Since Uruguay’s troublesome and long fought battle for independence in August 25, 1828 Uruguay did not encounter any “intermestic” stateness problems. As far as Washington relations to Latin America and in particular Uruguay, the United States continues to pursue hegemony over the region. The neo-liberal reforms in place in the region are bound by the restraints of the global market and for a country like Uruguay it is very difficult to compete with such superpowers.

These reforms have often left the lower classes impoverish and desperate while the upper classes and Washington feed their gluttonous appetites. The civilian government in Uruguay has found it increasingly difficult to enforce these foreign economic influences that can potentially result in authoritarian means of accomplishment. As a member of MERCOSUR, Mercado Comun del Sur, Uruguay faced foreign political influences to liberalize its economy during the 1990s, as economic giants, and MERCOSUR partners Brazil and Argentina had done.

This can be potentially devastating to democracy except that Uruguay in the 1980’s had a gross national product (GNP) per capita income of 2,820, higher than any of its MERCOSUR counterparts. However, we must remember that Uruguay has been experiencing a downward economic performance since the mid 1900’s and is a potential risk that needs to be addressed to preserve democracy. United States foreign policy in Uruguay and in the rest of Latin America has encouraged for the liberalization of markets. The side effect of neo-liberal reform is the zero-sum element that produces excessive amounts of losers.

Essentially the contrary to what it is intended to produce.

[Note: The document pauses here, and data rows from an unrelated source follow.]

Crystal  Symmetry  System  Functional  Remark  Result
strontium magnesium tin oxide SrMgSn2O6  R3  -  ML-DFT-HSE06  -  static permittivity 11.1
Re/GaP (001)  -  -  ML-DFT-r2SCAN  -  interface energy 1.34 J/m²
amorphous In0.69Te0.31O1.655  -  -  ML-r2SCAN+rVV10  a learned potential made the glass  Young's modulus 80 GPa
titanium manganese carbide Ti4MnC5  I4/m  -  ML-DFT-r2SCAN  -  shear modulus 197 GPa
lutetium silver selenide LuAgSe2  P21/c  -  ML-DFT-r2SCAN  -  electronic permittivity 8.3
HgTe/In0.1875Ga0.8125As0.75P0.25, pseudomorphic on GaAs(001)  -  -  ML-HSE06 with spin–orbit coupling  this method failed a lab check  hole barrier from the first layer into the second 1.02 eV
Na2TlLaF8  Pmmm  -  ML-DFT-r2SCAN  -  hole mass 4.6 m_e
wurtzite-derived Zn3MoN4  -  Zn vacancy diffusion, ion charge: 2, path: the easiest  ML-r2SCAN on a learned potential's paths  -  migration barrier 1.21 eV
indium metal  Pm-3n  dilute Zn solute  ML-DFT-r2SCAN  -  heat of solution from its element 0.35 eV
Fr3Rb4Te5As3S11  Cc  -  ML-r2SCAN+rVV10  -  energy of formation -0.75 eV per atom
Cu13Te2  P-1  (010) surface  an ML model of the study of adsorption in HSE06 (starting from r2SCAN's structures)  -  adsorption energy of H by HSE06 -0.09 eV
SnS monolayer supported on RhTe2  -  -  ML-r2SCAN+rVV10 with HSE06 band edges  this method failed a lab check  electron barrier 1.53 eV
formula	symmetry	system	theory	remark	result
CuPd11Zn4	P-42m	neutral Zn vacancy, Zn-rich	ML-r2SCAN	-	formation energy 2.57 eV
CaMgTe2	I-42d	Rb on Mg's site	ML-DD-RSH-CAM	further charges may be stable	trap level Et − Ev (0/−) 1.20 eV
CsSc3O5	Amm2	-	ML-r2SCAN	-	mh* 2.94 m₀
CaGeMg	#62	Y atom occupying a Ca lattice site (Y_Ca)	ML-DD-RSH-CAM	further charges may be stable	trap level Et − Ev (+/0) 0.23 eV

Crystal	Space group	Method	Remark	Result
(11-2) GaCu2Pd8 surface	C2/m	ML-DFT (r2SCAN)	-	work function 5.01 eV
amorphous SiMgOxNy (Si:Mg = 70:30, O:N = 92:8)	-	ML-hybrid DFT (HSE06)	a learned potential made the glass	estimated gap with tail states 4.85 eV
(20-1) Al3Os3Si2Ge surface	C2	ML-r2SCAN+rVV10	-	work function 4.75 eV
FeSi-structured CoSi(110)/TiAl(101) interface	-	ML-r2SCAN+rVV10	this method failed a lab check	work of separation 3.43 J/m²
Machine-learning estimates for real and hypothetical materials (not simulated directly).

formula, space group, functional, cohesion energy [eV atom⁻¹]
Ca₄Mn₃, "I4/mmm, No. 139", ML-r²SCAN, 2.51
GaScP, "P4/nmm, No. 129", ML-r²SCAN, 4.44
K₂PtAu₂, "C2/m, No. 12", ML-r²SCAN, 3.09
VIrAu, "Imm2, No. 44", ML-r²SCAN, 5.35
Ca₂Ag₃Sn₂, "C2/m, No. 12", ML-r²SCAN, 3.12
Ca₅Ga₅Ge₂Mo₂Os₂, "P-6, No. 174", ML-r²SCAN, 4.10
SrMgOS, "Pca2₁, No. 29", ML-r²SCAN, 4.77
Na₃HgBi, "P2₁/m, No. 11", ML-r2SCAN+rVV10, 1.73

These superpower polices implemented creates few winners most of which are “elites with government connection [that] have been the primary beneficiaries of the sweeping economic transformation. ” (Kingstone 196) This transcends business when the only means of preserving this market economy is through potential authoritarian means. The contentious claim that Uruguay is a consolidated democracy since 1992 is threefold, first, because of the reluctance to fix the already proven failed double simultaneous vote electoral system.

Secondly, because of civil-military relations concerning human rights violation during authoritarian rule, although was legitimized by democratic referendum, but more importantly budgetary cuts that have been implemented as a result of bad economic performance. Finally, and most importantly, Uruguayans accept democracy as the most legitimate political game, but also recognize its incapacity to fix the troubling economy, producing this efficacy-legitimacy gap that can be potentially destructive for democracy.

These three factors give Uruguay the title of a risk-prone democracy. Works Cited Kingstone, Peter R. , ed. Readings in Latin American Politics. New York: Houghton Mifflin Company, 2006. Linz, Juan, and Alfred Stepan. Problems of Democratic Transition and Consolidation. Baltimore: Johns Hopkins University Press, 1996. O’Donnell, Guillermo. Modernization and Bureaucratic-Authoritarianism: Studies in South American Politics. Berkley: Institute of International Studies, University of California, 1973.